**Exercise description:** Below are entries; work out how many of their lines hold "OMAD", giving only that number.
Extracted material Block Start
Simulation summary

GGA-PBEsol run on CoNiCu8 (P2/m, #10) finished: longitudinal sound velocity vl (polycrystalline) = 5.382 km/s, polycrystalline transverse sound velocity = 2.705 km/s, θD from elastic constants = 404.8 K
GGA-PBEsol run on SrMg2In3Pd2 (Cm, #8) finished: longitudinal sound velocity vl (polycrystalline) = 3.708 km/s, polycrystalline transverse sound velocity = 1.830 km/s, θD from elastic constants = 217.0 K
r²SCAN run on Ba2MgTeO6 (Fm-3m) finished: longitudinal sound velocity vl (polycrystalline) = 6.033 km/s, polycrystalline transverse sound velocity = 3.533 km/s, θD from elastic constants = 490.8 K
PET-MAD-S 1.6+D3(BJ) (machine-learned potential) run on MgNbOsGa (F-43m, #216) finished: longitudinal sound velocity vl (polycrystalline) = 5.473 km/s, polycrystalline transverse sound velocity = 2.864 km/s, θD from elastic constants = 384.8 K
Tersoff (force field) run on Si7C5 (P31m) finished: longitudinal sound velocity vl (polycrystalline) = 15.60 km/s, polycrystalline transverse sound velocity = 10.50 km/s, θD from elastic constants = 1510 K
PET-OMat-S (machine-learned potential) run on LiLaScCd (F-43m) finished: longitudinal sound velocity vl (polycrystalline) = 3.501 km/s, polycrystalline transverse sound velocity = 1.697 km/s, θD from elastic constants = 191.4 K
PET-OMAD-S (machine-learned potential) run on In4NSb2As (Pmm2, #25) finished: longitudinal sound velocity vl (polycrystalline) = 3.643 km/s, polycrystalline transverse sound velocity = 1.764 km/s, θD from elastic constants = 196.1 K
PET-OMAD-S (machine-learned potential) run on TiSe2 (Fd-3m, #227) finished: longitudinal sound velocity vl (polycrystalline) = 3.857 km/s, polycrystalline transverse sound velocity = 2.159 km/s, θD from elastic constants = 259.7 K [measured: TiSe2 (hexagonal layered, charge density wave state, P-3m1): Debye temperature 220 K (ceramic, calorimetric, low-temperature heat capacity fit)]
GGA-PBEsol run on Ba3Sr5Si16 (Pm) finished: longitudinal sound velocity vl (polycrystalline) = 4.176 km/s, polycrystalline transverse sound velocity = 2.361 km/s, θD from elastic constants = 263.9 K
SevenNet-0 (machine-learned potential) run on AlGa3PAsSb2 (Pm, #6) finished: longitudinal sound velocity vl (polycrystalline) = 4.026 km/s, polycrystalline transverse sound velocity = 2.026 km/s, θD from elastic constants = 228.9 K
GGA-PBEsol run on CaMg2Y3Te3Se3 (Cm) finished: longitudinal sound velocity vl (polycrystalline) = 4.373 km/s, polycrystalline transverse sound velocity = 2.467 km/s, θD from elastic constants = 279.1 K
GGA-PBEsol run on Fe3PtPd2 (Cmmm, #65) finished: longitudinal sound velocity vl (polycrystalline) = 5.270 km/s, polycrystalline transverse sound velocity = 2.814 km/s, θD from elastic constants = 395.3 K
Extracted material Block End
**Written response:** 2